Quote (Meanwhile @ 9 Mar 2022 19:58)
- Russia won’t be able to occupy Ukraine ( same than below)
- Russia won’t be able to demilitarize Ukraine (So true, it's size of France + West Germany...)
- Russia won’t be able to weaken NATO (discussable, because a strong change in Russia can question NATO treaty)
- Russia won’t be able to divide the European Union (United it even more)
- Russia is getting its economy destroyed by sanctions (to be confirmed)
Let’s make a checkpoint here - 26th of November 2023 and get back here in 2024.
- Russia occupied what they set out to occupy (Crimea, Donbass).
- Ukraine is has lost almost all accumulated Soviet weaponry and is burning through NATO deliveries at an alarming pace. Funnily enough this is not how Russians defined demilitarization. Demilitarization will only be achieved once and if a neutrality agreement is signed.

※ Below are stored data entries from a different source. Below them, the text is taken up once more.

# Properties predicted by machine learning for known or invented materials (not first-principles results)

Formula & Space group & System & Functional & Remark & Result \\
\hline
melt-quenched amorphous Ti$_{0.56}$Nb$_{0.34}$La$_{0.1}$O$_{2.12}$ & - & - & ML-r2SCAN with HSE06's shift & a learned potential made the glass; this method failed a lab check & predicted optical band gap E$_{g}$ from the Tauc plot 4.12 eV \\
a-Ga$_{0.64}$Ge$_{0.06}$As$_{0.1}$Sb$_{0.2}$ & - & - & an ML model of a learned potential & - & ρ 5.09 g/cc \\
tetragonal Ti$_{5}$Se$_{4}$(100) contact on trirutile MgTa$_{2}$O$_{6}$(101) & - & - & ML-r2SCAN+rVV10 with HSE06 band edges & this method failed a lab check & E$_{c}$ − E$_{F}$ at the interface 0.39 eV \\
Mo2SeS3 & P63/mmc & Mo migration by the vacancy mechanism, charge: 3, path: the easiest & ML-r2SCAN+rVV10 on a learned potential's paths & - & E$_{mig}$ 2.14 eV \\
monoclinic Sr$_{2}$Pd$_{3}$Ga$_{4}$Ge & Cm & - & ML-r2SCAN & - & bulk modulus 76 GPa \\
orthorhombic SmAgUO$_{5}$ & P2$_{1}$2$_{1}$2$_{1}$ & (010) surface & ML-RPBE & - & E$_{ads}$(N) from RPBE 2.49 eV \\
Si$_{0.3125}$Ge$_{0.6875}$–Si$_{0.46875}$Ge$_{0.40625}$Sn$_{0.125}$ heterointerface, pseudomorphic on GaAs(110) & - & - & ML-HSE06 with spin–orbit coupling & this method failed a lab check & conduction band offset of Si$_{0.46875}$Ge$_{0.40625}$Sn$_{0.125}$ with respect to Si$_{0.3125}$Ge$_{0.6875}$ -0.11 eV \\
tetragonal YScSb & I4/mmm & - & ML-r2SCAN & - & plasma energy 2.80 eV \\
La4TiO8 & Pnma & N on O's site & ML-r2SCAN with HSE06 band edges & further charges may be stable & acceptor level (0/-1) above E$_{v}$ 1.84 eV \\
rhombohedral Ca$_{3}$RuO$_{5}$ & R3m & - & ML-r2SCAN & - & m$_{h}$ 4.3 m_e \\
73SiO2–20GeO2–7TiO2 glass (mol%) & - & - & ML-r2SCAN+rVV10 & a learned potential made the glass & formation energy E$_{f}$ -2.74 eV per atom \\
orthorhombic MnRe$_{12}$Mo$_{3}$Os$_{16}$ & Cmcm & - & ML-r2SCAN & - & bulk modulus 366 GPa \\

Estimates, from a fitted model

ML-estimated Young's modulus [gigapascals]
SmLiSi: 108
B2Ni2O5: 210
Fe₀.₉₆Ni₀.₀₄ (P6₃/mmc): 196
Tm₀.₀₂Zr₀.₉₈SiRu: 276
Al0.8Au0.2BMo: 311
Ti0.72Mo0.28C: 489
TiSi4CN4: 306
Tl₅Mn₂: 42.1
SnLiTe₃P₇O₂₆: 70
Rh₂V: 289
TiGe: 196
MoCo: 259
Si₂BS: 111
Pt31S9: 123
Ta₀.₈₅Mo₀.₁₅FeSi: 309
Eu₀.₀₇Pb₀.₉₃Se: 66
NiHfAs: 187
Cu₃Ti₄BaO₁₂: 235
Ru₃Fe: 400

Estimates, from a fitted model

# ML-estimated bandgap [electronvolts]
HgPd₁.₉₆Co₀.₀₄Se₃ (mercury palladium cobalt selenide) is 0.62
MnBa(PO₄)₂ is 2.18
LiSbSe₂O₇ is 4.32
P2TlHg3Cl1.2Br1.8 is 2.02
Fe₀.₉₉Sc₀.₀₁MoClO₄ is 1.99
GaAs0.5P0.5O4 [P3121] is 5.99
BaZn₂O₃ (barium zinc oxide) is 3.78
Sr₀.₃Ba₂.₇Sb₂O₆ is 3.06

non-crystalline Ga0.48In0.39Hf0.13Ox by ML-r2SCAN+rVV10 (remark: a learned potential made the glass) => density (d) 6.6 g/cm3
Tb5CSb3 in No. 193, V_Tb migration, path: the easiest by ML-r2SCAN on a learned potential's paths => activation energy for migration 1.7 eV
junction between In0.25Ga0.75N and In0.1875Ga0.8125N, pseudomorphic on AlN(0001) by ML-HSE06 + SOC (remark: this method failed a lab check) => E_c(In0.1875Ga0.8125N) - E_c(In0.25Ga0.75N) 0.1 eV
non-crystalline Ga–Si–Se (18 at.% Ga, 17 at.% Si and 65 at.% Se) by ML-r2SCAN+D3 (remark: a learned potential made the glass) => energy of formation per atom -0.5 eV atom⁻¹
Sb4AlN5 in P21, carriers: electrons by ML-HSE06 with spin-orbit coupling where it matters, over all directions => CBM effective mass 0.5 mₑ
Sr0.6La0.4O0.87N0.22/GaN heterojunction by ML-r2SCAN with hybrid band edges (remark: a learned potential made the glass; this method failed a lab check) => E_c(Sr0.6La0.4O0.87N0.22) - E_c(GaN) 0.4 eV
Ce3Th4Sn3N7 in No. 12 by ML-HSE06 => predicted bandgap 0.0 eV
SrGa4 in I4/mmm by ML-r2SCAN => plasma frequency 4.9 eV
Values estimated by a neural network (not calculations)

| Formula | Symmetry | Case | Functional | Ionization energy [eV] |
|---|---|---|---|---|
| BaCa2F6 | C2/m | (011) surface, from the bulk band edges | ML-HSE06 hybrid DFT | 9.3 |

ML estimates for materials that may not exist (not first-principles results):

| Crystal | Method | Remark | Formation energy per atom [eV per atom] |
|---|---|---|---|
| amorphous Ge16As26Te48Se10 (at.%) | ML-r2SCAN+rVV10 | a learned potential made the glass | 0.06 |
| amorphous In2O3–GeO2–ZnO–SnO2 (48.1 mol% In2O3, 25.2 mol% GeO2, 14.8 mol% ZnO, 11.9 mol% SnO2) | ML-r2SCAN+rVV10 | a learned potential made the glass | -1.76 |
| amorphous P24N31O12H33 (at.%, mass density 2.338 g cm⁻³) | ML-r2SCAN+rVV10 | a learned potential made the glass | -0.84 |
| amorphous Al2O3–ZrO2–TiO2 (48.1 mol% Al2O3, 37 mol% ZrO2, 14.8 mol% TiO2) | ML-r2SCAN+rVV10 | a learned potential made the glass | -3.35 |
| amorphous B19Te55Se26 (at.%) | ML-r2SCAN+rVV10 | a learned potential made the glass | -0.05 |
| amorphous La79H9N12 at 2.475 g/cm³ | ML-r2SCAN+rVV10 | a learned potential made the glass | -0.26 |
| amorphous TiO2–Al2O3 (80.2 mol% TiO2, 19.8 mol% Al2O3) | ML-r2SCAN+rVV10 | a learned potential made the glass | -3.27 |
| amorphous Fe76Ti7B17 (at.%) | ML-r2SCAN | a learned potential made the glass | 0.01 |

| Formula | Method | Remark | Effective work function [eV] |
|---|---|---|---|
| crystalline NbPt/a-ZrO$_{2}$ gate stack, interfacial oxygen 7 nm⁻² | ML-r²SCAN | a learned potential made the glass; this method failed a lab check | 4.4 |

Task: estimate the ML-r2SCANh result for BaGeP2 (space group I-42d).
Answer: electronic permittivity 9

Task: estimate the ML-r2SCAN result for Ba2WO2N2 (space group P21/c).
Answer: electronic permittivity 4.4

Task: estimate the ML-r2SCAN and r2SCAN+rVV10 result for CsAlCl4 (space group I41/a).
Answer: electronic permittivity 2.4

Q: What does ML-HSE06 give for bismuth arsenate (BiAsO4) (space group P6422)?
A: The electronic permittivity is 3.8.

Task: estimate the ML-HSE06 result for RaMn2S4(S2)2 (space group Fddd).
Answer: electronic permittivity 7.3

Task: estimate the ML-HSE06, on the structure from r2SCAN+U result for Sr4NiO5 (space group C2/m).
Answer: electronic permittivity in HSE06 3.7

Q: What does ML-HSE06 give for Ti2VO2(PO4)2 (space group P21/c)?
A: The electronic permittivity is 4.2.

Task: estimate the ML-HSE06 result for FrAs2S4 (space group P-1).
Answer: electronic permittivity 5.5

Task: estimate the ML-r2SCAN result for Sr2WO5 (space group I4mm).
Answer: electronic permittivity 3.3

Q: What does ML-r2SCAN give for zinc hexafluorogermanate (ZnGeF6) (space group Cmcm)?
A: The electronic permittivity by r2SCAN is 2.2.

Task: estimate the ML-r2SCAN result for Be2Ga2Se5 (space group P-3m1).
Answer: electronic permittivity by r2SCAN 6.5

Q: What does ML-r2SCAN and r2SCAN+rVV10 give for BaGa2Te2Se2 (space group P-1)?
A: The electronic permittivity is 6.5.

Task: estimate the ML-r2SCAN result for SrRu2O6 (space group P-31m).
Answer: electronic permittivity by r2SCAN 7.2

Q: What does ML-r2SCAN give for Ba3TiNb4O15 (space group Pc)?
A: The electronic permittivity by r2SCAN is 5.1.

Q: What does ML-HSE06 give for In3YN4 (space group Pm)?
A: The electronic permittivity is 6.4.

Q: What does ML-r2SCAN give for Li3AgBrCl3 (space group P63mc)?
A: The electronic permittivity is 2.7.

## GaAsSb (Sb fraction 0.9375)–In₀.₁₈₇₅Al₀.₈₁₂₅As₀.₆₈₇₅Sb₀.₃₁₂₅ heterointerface, strained to InP (001)
ML-HSE06 + SOC results
remark: this method failed a lab check
conduction band offset Ec(In₀.₁₈₇₅Al₀.₈₁₂₅As₀.₆₈₇₅Sb₀.₃₁₂₅) − Ec(GaAs₀.₀₆₂₅Sb₀.₉₃₇₅): 0.06 eV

Machine-learning estimates for real and hypothetical materials:

AgHF2 in Pnnm by ML-r2SCAN shifted to the HSE06 gap → n (E ∥ c, λ = 589 nm) 1.60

Estimates, from a fitted model

Table. ML-estimated lattice contribution to the thermal conductivity [W/(m K)].
Ta₀.₈₁Co₀.₉₆SbNi₀.₀₄ | 2.72
OCoBi | 4.76
ISb₂Te (#166) | 0.75
CoSi₀.₇₉Ge₀.₂₁ | 6.5
In₂Se₄Sn | 0.78
ErHoSb | 3.98
CoSi₀.₈₅Ge₀.₁₅ | 6.6
Gd₀.₃Os₀.₇Se₂ | 4.90
AlBa₃Sb₃ | 0.86
Ba0.92Fe3.84Os0.16Sb12.04 | 1.81
STeTi | 3.72
Hf₆FeBi₁.₆Sb₀.₄ | 5.7
Al₀.₈₉Os₃.₉₂Fe₀.₀₈Sb₁₂.₀₂ | 1.82
Ag₂AlTa (#225) | 2.87
HfCd2Bi2 | 1.24
Ti0.9Er0.1Al3 | 10.1
Ca3GaSb3 | 1.29
As₄Fe₄NaSr | 3.36
Pr3HoIn15Rh5 | 1.67
Sr₀.₉₆Ba₀.₀₄N₂ (#139) | 4.04
Rb₀.₉₅Tl₀.₀₅TbZnTe₃ | 0.81
Ga₃RhSr | 2.95
FeH₆Sn₂ | 3.61
Cu3GeSe7 (P21/m) | 2.00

- Ga₂AsP (112) [zincblende (110)] on PbTe (100): ML-r2SCAN+rVV10 with HSE06 band edges valence offset (film less substrate) -0.08 eV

Estimates, from a fitted model

For each compound: ML-estimated Debye temperature Θ_D [kelvins]; ML-estimated bulk modulus K [gigapascals]
MgAl is 407 52
Zn₀.₂Sn₀.₉₆O₀.₀₄Te₀.₈ is 173 34
Ce₂Mg₃Ag₃As₅ is 256 63
BiRhSe0.3S0.7 is 275 120
Ti₆IrSiC₄ is 611 200
Cd₃Zr₂Te₆ is 163 31
BaRu3 is 186 90
TaSe1.4S0.6 is 203 48
PrP₁₃ (Fm3̄c, no. 226) is 357 38
Li0.475Na0.475Pd1.86S2 (I4/mmm) is 239 71
CaCd₂Si₂ (I4/mmm, no. 139) is 304 60
Ho0.95Lu0.05CrGe3 is 289 90
SeGa₄Co is 303 80
Li₀.₁₅LaCu₁.₈₅Ge₂ is 348 90
Y₁₁Al₁.₃₁Ni₀.₆₉ is 243 46
CoH₂Te₂ is 191 23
# Neural-network predictions for possibly hypothetical materials (not calculations)

Ba2Ag5Si (Cmcm) was studied in ML-r²SCAN, where its DOS(EF) equals 0.428 per eV per atom.
Within ML-r²SCAN, Al4Nb2Ti (I4/mmm, no. 139) is found to have a DOS(EF) of 0.242 per eV per atom.
Within ML-r²SCAN, AgNi3Zn (P2/m, no. 10) is found to have a DOS(EF) of 0.78 per eV per atom.
Within ML-r²SCAN, AuFeIr2 (R-3m, no. 166) is found to have a DOS(EF) of 0.75 per eV per atom.
Within ML-r²SCAN+rVV10, Mo2NiS4Se2 (Cc, no. 9) is found to have a DOS(EF) of 0.115 per eV per atom.
Within ML-r²SCAN, Ac2AsSe (P4/mmm, no. 123) is found to have a DOS(EF) of 0.332 per eV per atom.
Within ML-r²SCAN, Co3Cu3Pd3S4Se8 (Pmmm, no. 47) is found to have a DOS(EF) of 0.393 per eV per atom.
Within ML-r²SCAN, GaRhZn3 (P213, no. 198) is found to have a DOS(EF) of 0.242 per eV per atom.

Neural-network predictions for known or invented materials:

ML-r2SCAN+rVV10 predicts that Bi1 Ce1 Te1 in #129 has a G-modulus of 33.5 GPa.
ML-r2SCAN+rVV10 predicts that Co1 Ga3 Ge2 Sc3 in #189 has a G-modulus of 77 GPa.
ML-DFT (r2SCAN) predicts that Br16 Cl8 Ge3 in #162 has a G-modulus of 3.60 GPa.
ML-r2SCAN+rVV10 predicts that Bi2 Ca7 O2 Sn1 in #139 has a G-modulus of 38.4 GPa.
ML-DFT (r2SCAN) predicts that Au8 Ba3 La1 Sr10 in #156 has a G-modulus of 9.0 GPa.
ML-DFT (r2SCAN) predicts that RbGa2GeB3O10 in C2/c has a G-modulus of 36.2 GPa.
ML-r2SCAN+rVV10 predicts that C7H8O9PbMo in #2 has a G-modulus of 12.3 GPa.
ML-r2SCAN+U predicts that Mn2 O5 P1 in #58 has a G-modulus of 47.0 GPa.
ML-DFT (r2SCAN) predicts that Al1 C1 Mo1 Y1 in #13 has a G-modulus of 72 GPa.
ML-DFT (r2SCAN) gives Ba2 Br1 F7 Zn2 in #11 a G-modulus of 25.8 GPa.
ML-DFT (r2SCAN) gives As3 Bi1 Sc2 in #115 a G-modulus of 34.5 GPa.
ML-DFT (r2SCAN) predicts that NiIn2 in P-4m2 has a G-modulus of 40.1 GPa.
ML-r2SCAN+rVV10 gives Co1 Rh2 Ru1 in #166 a G-modulus of 149 GPa.
ML-DFT (r2SCAN) predicts that La3RhPt2Te3 in P-62m has a G-modulus of 30.1 GPa.
ML-r2SCAN+U predicts that K1 Na1 O10 Si4 Zn1 in #2 has a G-modulus of 28.3 GPa.
ML-DFT (r2SCAN) predicts that Ni2 Pt2 Si1 Sn1 in #99 has a G-modulus of 56 GPa.
ML-DFT (PBEsol) predicts that Ca2 In1 N1 in #155 has a G-modulus of 22.9 GPa.
ML-r2SCAN+rVV10 gives Nb2 Se8 Zn3 in #55 a G-modulus of 20.1 GPa.
ML-DFT (r2SCAN) gives Be2 Ge3 Si3 Zn2 in #12 a G-modulus of 53 GPa.
ML-DFT (PBEsol) predicts that B3 C3 Mg2 in #193 has a G-modulus of 112 GPa.
ML-DFT (r2SCAN) predicts that As2 S5 Sb3 Y9 in #139 has a G-modulus of 49 GPa.
ML-DFT (r2SCAN) gives Bi1 Mo3 O36 Sc17 in #1 a G-modulus of 70 GPa.
ML-DFT (r2SCAN) gives Lu6 Mo1 O12 in #148 a G-modulus of 74 GPa.
ML-DFT (r2SCAN) predicts that Sc2AlB6 in P6/mmm has a G-modulus of 178 GPa.
ML-DFT (r2SCAN) gives Ta3V4 in R-3 a G-modulus of 57 GPa.
ML-DFT (r2SCAN) predicts that Ge15 Mn1 O48 Sr16 in #225 has a G-modulus of 129 GPa.
ML-DFT (r2SCAN) predicts that Cu2 Mn1 Zn1 in #225 has a G-modulus of 41.0 GPa.
ML-r2SCAN+rVV10 predicts that MgZn4Se5 in I-4 has a G-modulus of 26.1 GPa.
ML-r2SCAN+U predicts that Ba1 Bi3 Fe3 O12 Sn1 in #146 has a G-modulus of 52 GPa.
ML-DFT (r2SCAN) gives Mo3 N2 Ta2 W1 in #99 a G-modulus of 160 GPa.
ML-DFT (r2SCAN) predicts that Mn4GeN7 in Pm has a G-modulus of 54 GPa.
ML-DFT (r2SCAN) gives EuZr6WO16 in P1 a G-modulus of 77 GPa.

# Output of a DFT surrogate for possibly hypothetical materials

ML-r²SCAN run on BeSe (beryllium selenide) in F-43m, cubic, (110) surface plane, from the bulk band edges finished: ionization potential = 6.15 eV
Approximate values from a learned model for possibly hypothetical materials

Formula & Theory & Remark & n-SBH [eV] \\
\hline
film of P6_3/mmc Zn(0001) on Pmc2_1 ScAlN2(100) [wurtzite (11-20)] & ML-r2SCAN+rVV10 with HSE06 band edges & this method failed a lab check & 1.96 \\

# Machine-learning estimates

With ML-r2SCAN+rVV10, we obtain for Cd4SiSe6 (Cc, No. 9) (temp. 300 K) a lattice thermal conductivity without isotope scattering of 1.04 W m⁻¹ K⁻¹.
Values estimated by a neural network for materials that may not exist (not calculations)

Within ML-HSE06, Si on Al's site in InAlO3 (Pna21) (remark: further charges may be stable) is found to have a (+1/0) CTL above the VBM of 4.03 eV. Within ML-HSE06, Ho at the Cu position in Cu3Ga3Te4Se2 (C2, No. 5) (remark: further charges may be stable; 4f levels left out) is found to have a (+1/0) CTL above the VBM of 1.05 eV. A vacant Cd site in Cd3(CO3)2 (P-1, No. 2) was studied in ML-HSE06 (remark: further charges may be stable), where its (+1/0) CTL above the VBM equals 0.35 eV. Al at the Zn position in CaZn2As2 (P-3m1, No. 164) was studied in ML-DD-RSH-CAM (remark: further charges may be stable), where its (+1/0) CTL above the VBM equals 1.34 eV.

| Compound | Theory | Remark | Work of separation (WoS) [J/m²] |
|---|---|---|---|
| Pt(111) on MoB(112) (α-MoB structure) | ML-r2SCAN+rVV10 | this method failed a lab check | 4.4 |
| Mo(110)/Pb-ended tetragonal perovskite-structured PbTiO3(100) | ML-r2SCAN+rVV10 | this method failed a lab check | 1.3 |
| CuAu(101) on La2SiO5(100) (X1 oxyorthosilicate structure) | ML-r2SCAN+rVV10 | this method failed a lab check | 0.9 |
| Ni(111)/fluorite-structured NiSi2(111) | ML-r2SCAN+rVV10 | this method failed a lab check | 3.7 |
| Cu3Au(111)/tugarinovite-structured WO2(111) | ML-r2SCAN+rVV10 | this method failed a lab check | 1.5 |
| W(110) on N-ended Ta2N(11−21) (ε-Fe2N structure) | ML-r2SCAN+rVV10 | this method failed a lab check | 3.9 |
| Cu(001) on Ti5Si3(10−10) (Mn5Si3 structure) | ML-r2SCAN+rVV10 | this method failed a lab check | 3.5 |
| Fe(110) on LaScO3(100) (orthorhombic perovskite structure) | ML-r2SCAN+rVV10 | this method failed a lab check | 1.8 |
| Rh(001)/fluorite-structured NiSi2(110) | ML-r2SCAN+rVV10 | this method failed a lab check | 4.9 |
| Os(0001)/orthorhombic perovskite-structured SrSnO3(001) | ML-r2SCAN+rVV10 | this method failed a lab check | 2.3 |
| Cu3Au(111) on LaGaO3(010) (orthorhombic perovskite structure) | ML-r2SCAN+rVV10 | this method failed a lab check | 1.8 |
| CuZn(110) on NaCl(110) (rock salt structure) | ML-r2SCAN+rVV10 | this method failed a lab check | 0.4 |
| Ni(111) on Ta2B(101) (CuAl2 structure) | ML-r2SCAN+rVV10 | this method failed a lab check | 4.8 |
| CoAl(110)/MnP-structured IrSi(011) | ML-r2SCAN+rVV10 | this method failed a lab check | 3.5 |
| Ir(001)/CrB-structured YSi(111) | ML-r2SCAN+rVV10 | this method failed a lab check | 4.5 |
| Al(111)/rock salt-structured NbN(001) | ML-r2SCAN+rVV10 | this method failed a lab check | 1.7 |
| Os(0001)/rock salt-structured NaCl(001) | ML-r2SCAN+rVV10 | this method failed a lab check | 0.4 |
| Pd(001)/CuAl2-structured Ni2B(112) | ML-r2SCAN+rVV10 | this method failed a lab check | 4.0 |
| Al(111)/zabuyelite-structured Li2CO3(001) | ML-r2SCAN+rVV10 | this method failed a lab check | 0.3 |
| CuZn(110)/anti-CdI2-structured Ta2C(0001) | ML-r2SCAN+rVV10 | this method failed a lab check | 4.2 |
| Au(111) on ZrSi(210) (FeB structure) | ML-r2SCAN+rVV10 | this method failed a lab check | 2.6 |
| CuAu(101) on PtSi(011) (MnP structure) | ML-r2SCAN+rVV10 | this method failed a lab check | 2.4 |
| Ti(0001) on TiB(210) (FeB structure) | ML-r2SCAN+rVV10 | this method failed a lab check | 4.6 |
| Al3Sc(111)/ζ-Fe2N-structured V2C(111) | ML-r2SCAN+rVV10 | this method failed a lab check | 3.1 |
| Rh(111) on WB(110) (α-MoB structure) | ML-r2SCAN+rVV10 | this method failed a lab check | 4.6 |
| Ir(001)/rock salt-structured ZrN(001) | ML-r2SCAN+rVV10 | this method failed a lab check | 4.3 |
| Pb(001) on HfSiO4(100) (zircon structure) | ML-r2SCAN+rVV10 | this method failed a lab check | 0.4 |
| Na(110)/TiO2(001) (brookite type) | ML-r2SCAN+rVV10 | this method failed a lab check | 1.2 |
| Fe(110)/MnP-structured PtSi(210) | ML-r2SCAN+rVV10 | this method failed a lab check | 3.5 |
| Os(0001)/fluorite-structured NiSi2(110) | ML-r2SCAN+rVV10 | this method failed a lab check | 4.4 |
| TiN(001) on ZrO2(001) (baddeleyite structure) | ML-r2SCAN+rVV10 | this method failed a lab check | 1.4 |
| Ti(0001)/orthorhombic perovskite-structured CaTiO3(001) | ML-r2SCAN+rVV10 | this method failed a lab check | 2.8 |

Machine-learning estimates for possibly hypothetical materials.

Calculations on the (111) surface of Ca7MgNb16O32 (Cm) with ML-DFT (r2SCAN) yield a surface formation energy of 1.34 J/m². Calculations on the (311) surface of LiGd2Sc intermetallic (Fm-3m) with ML-DFT (PBEsol) yield a surface formation energy of 0.95 J/m². With ML-r²SCAN+rVV10, we obtain for the (0001) surface of calcium magnesium zinc arsenide (CaMgZnAs2) (P3m1) a surface formation energy of 0.78 J/m². Calculations on the (112) surface of Ta3Ir (I4/mmm) with ML-DFT (r2SCAN) yield a surface formation energy of 2.93 J/m². With ML-DFT (r2SCAN), we obtain for the (131) surface of PdAu2Ga8 intermetallic (C2/m) a surface formation energy of 0.66 J/m². With ML-r²SCAN+rVV10, we obtain for the (110) surface of MgAl2SiAs4 (I-4) a surface formation energy of 0.92 J/m². With ML-r²SCAN+rVV10, we obtain for the (010) surface of rubidium sodium aluminum antimonide (Rb2NaAlSb2) (Ibam) a surface formation energy of 0.21 J/m². With ML-r²SCAN+rVV10, we obtain for the (11-2) surface of Ta21Se5S4 (C2/m) a surface formation energy of 1.15 J/m².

- Russians never claimed they can defeat NATO outright I’m not sure this can be achieved unless a major splinter occurs (eg NATO throwing Turkey under the bus and Turkey leaves NATO or US suffers collapse which is also extremely unrealistic). Having said a ceasefire with a neutrality agreement will definitely be a setback for NATO eastward expansion plans.
- EU seems to be less cohesive than expected. The more this drags on the more nationalism will rise among individual countries with people demanding answers for their deteriorating standards of living.
- It seems all experts agree that sanctions were not able to “destroy” economy of Russia yet. Yes some industries have had a setback and long-term perspectives are unclear, but the effect will take decades to set in which Ukraine might not have. The collective West has implemented a set of extremely bizzare sanctions actually helping unite Russia around current leadership while continuing to pay for Russias exports directly or indirectly (through third party blending/processing countries).